Histomat: Adventures in Historical Materialism

'Historical materialism is the theory of the proletarian revolution.' Georg Lukács

Monday, March 08, 2010

Happy International Women's Day

Sorry this blog has been slow again of late people. I'd do a proper post today signifying International Women's Day (I was thinking of either an appraisal of This I Cannot Forget, the fascinating memoirs of Anna Larina, Nikolai Bukharin's wife, or possibly Cathy Porter's biography of Alexandra Kollantai that I picked up from Oxfam this week), but am suffering from a cold and so unable to muster the energy just now. Also in the pipeline for putting up on this blog are my thoughts on the relationship between 'Marxism and Anarchism', but I may wait until I have read Ian Birchall's reply to Paul Blackledge's article on that subject in the recent ISJ has appeared.
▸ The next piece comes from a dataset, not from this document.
Calculated properties

the study of doping limits (r2SCAN+rVV10, against HSE06's band edges) gives SnZnCuAgSe4 [No. 82] a Fermi-level limit for hole doping, measured upward from the top of the valence band of 0.17 eV and an n-type doping limit below the CBM of 0.29 eV.
the study of doping limits (r2SCAN+rVV10, against HSE06's band edges) gives Mg2Si [Fm-3m] an n-type doping limit below the CBM of -0.694 eV and a Fermi-level limit for hole doping, measured upward from the top of the valence band of -0.30 eV.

If readers have any order of preference for these forthcoming posts then feel free to let me know.

Still, while I am here, I will link to the latest Charlie Brooker piece, if only because it notes astutely that the 'haunted elephant' Gordon Brown has 'slowly come to resemble a lumbering, doomy Mr Snuffaluffagus with all the carefree joie de vivre of the Kursk submarine disaster.' Which is true.
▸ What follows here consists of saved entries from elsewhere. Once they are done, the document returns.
According to N12-SX, the (110) surface of Hg2STe in I-42d (6.6 Å film) (remark: doubtful: it includes the strain energy of another functional's geometry) has a surface formation energy of 0.1 J/m^2.
According to r2SCAN, the Nb5Se4(101) surface in I4/m, No. 87 (9.7-Å-thick slab) has a surface formation energy of 1.3 J/m^2.
At the PET-OMat-S (machine-learned potential) level, the Ba3SrCa2(110) surface in P4/mmm, No. 123 (6.6-Å-thick slab) shows a surface formation energy of 0.2 J/m^2.
At the PET-MAD-S 1.6 (machine-learned potential) level, the YAgSSe(001) surface in P21, No. 4 (13.0-Å-thick slab) shows a surface formation energy of 0.6 J/m^2.
At the LDA level, the ordered Mg0.5Hg0.5Te(110) surface in I-42d, No. 122 (6.8-Å-thick slab) (remark: doubtful: it includes the strain energy of another functional's geometry) shows a surface formation energy of 0.3 J/m^2.
According to MACE-MPA-0 (machine-learned potential), the IrNi5(10-10) surface in P-62m, No. 189 (11.3-Å-thick slab) has a surface formation energy of 2.4 J/m^2.
According to PBEsol+D3(BJ), the (100) surface of AgCl in P42/mnm (10.6 Å film) (remark: doubtful: it includes the strain energy of another functional's geometry) has a surface formation energy of 0.1 J/m^2.
At the PBEsol level, the WFeIr2(100) surface in I4/mmm, No. 139 (7.7-Å-thick slab) shows a surface formation energy of 3.5 J/m^2.
According to r2SCAN+SOC, the (0001) surface of Al4HfZr2C6 in R-3m (16.3 Å film) (remark: doubtful: it includes the strain energy of another functional's geometry) has a surface formation energy of 1.2 J/m^2.
At the r2SCAN+rVV10 level, the (001) surface of WSi2O6 in C2/c (4.8 Å film) (remark: doubtful: it includes the strain energy of another functional's geometry) shows a surface formation energy of 1.6 J/m^2.
According to r2SCAN, the Sc2Ni2Zn(010) surface in Immm, No. 71 (10.2-Å-thick slab) has a surface formation energy of 1.9 J/m^2.
At the AM05 level, the (001) surface of Ag2Zn3Ga2 in C2/m (19.6 Å film) (remark: doubtful: it includes the strain energy of another functional's geometry) shows a surface formation energy of 0.9 J/m^2.
At the HSE06 level, the BaIrRhP2(100) surface in I-4m2, No. 119 (7.8-Å-thick slab) (remark: doubtful: it includes the strain energy of another functional's geometry) shows a surface formation energy of 0.9 J/m^2.
At the HSE06 level, the (010) surface of HfTiSi in Pnma (9.1 Å film) (remark: doubtful: it includes the strain energy of another functional's geometry) shows a surface formation energy of 2.3 J/m^2.
According to PBEsol+D3(BJ), the Rb2HOCl(100) surface in P21/m, No. 11 (12.5-Å-thick slab) (remark: doubtful: it includes the strain energy of another functional's geometry) has a surface formation energy of 0.3 J/m^2.
At the HSEsol level, the Y2AgSe(110) surface in Cmcm, No. 63 (7.8-Å-thick slab) (remark: doubtful: it includes the strain energy of another functional's geometry) shows a surface formation energy of 1.3 J/m^2.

{"formula": "BLaRh3", "sg": "Pm-3m", "xc": "r2SCAN meta-GGA", "volume [Å³/atom]": 15, "measured": "volume 15.42 Å³/atom (diffraction)"}
{"formula": "altaite (lead telluride)", "xc": "rev-vdW-DF2", "volume [Å³/atom]": 35, "measured": "volume 33.60 Å³/atom (diffraction)"}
- ordered Hf₀.₅Zr₀.₅PdGe (space group No. 31): PBEsol cell volume per atom 16.6 Å³ per atom
- Sr₂SnTiO₆ (strontium tin titanium oxide) (space group No. 225): rigid-ion Morse (force field) cell volume per atom 12.7 Å³ per atom
- Fe4CoNiSn6 (space group Immm): r²SCAN (remark: doubtful) cell volume per atom 18.1 Å³ per atom
- Ti2VAu (space group Ama2): PBEsol cell volume per atom 15.2 Å³ per atom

We ran rev-vdW-DF2 on rhombohedral AlZnSr2 (space group R3m, #160) and found that its average volume per atom is 34.8 Å³ per atom.
When rhombohedral AlB4P3As2 (space group R3m, #160) (under an applied pressure of 3 GPa) is calculated with DFT (PBEsol), the average volume per atom is 13.6 Å³ per atom.
We ran HSE06 hybrid DFT on Ti3Ni2Ga (space group P4/mmm) and found that its average volume per atom is 14.1 Å³ per atom.
We ran DFT (PBEsol) on GaAs (space group Cmc21) and found that its average volume per atom is 22.7 Å³ per atom. As measured, GaAs (F-43m) has a volume of 22.59 Å³/atom (diffraction).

tetragonal CeS₂ (space group P4/nmm), I replacing S (8-fold site), site fraction 1/16 / PBEsol (remark: doubtful: the cells may be in different spin or electronic states, so their differences needn't come from the stated change) / total magnetization of the cell: 2.211 μB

On David Cameron, Brooker is also astute. 'He's a replicant; an Auton; a humanoid; a piece of adaptive software that's learned to appeal to your likes and dislikes – "customers who bought Tony Blair also bought the following"...'

This is important information to bear in mind, not least because both Brown and Cameron have tried to make the forthcoming British general election all about their 'character' and 'personality' as much as matters of policy, and the two politicians 'characters' and 'personalities' are going to be even harder to avoid than usual because of the American style TV debates between the main party leaders we are all going to be subjected to.

Brooker has also penned an amusing article about passwords recently, while the two other random articles I came across recently was a polemic about the film Avatar by the comedian Slavoj Zizek, and a critical analysis of family history by the eminent Marxist philosopher Jeremy Hardy.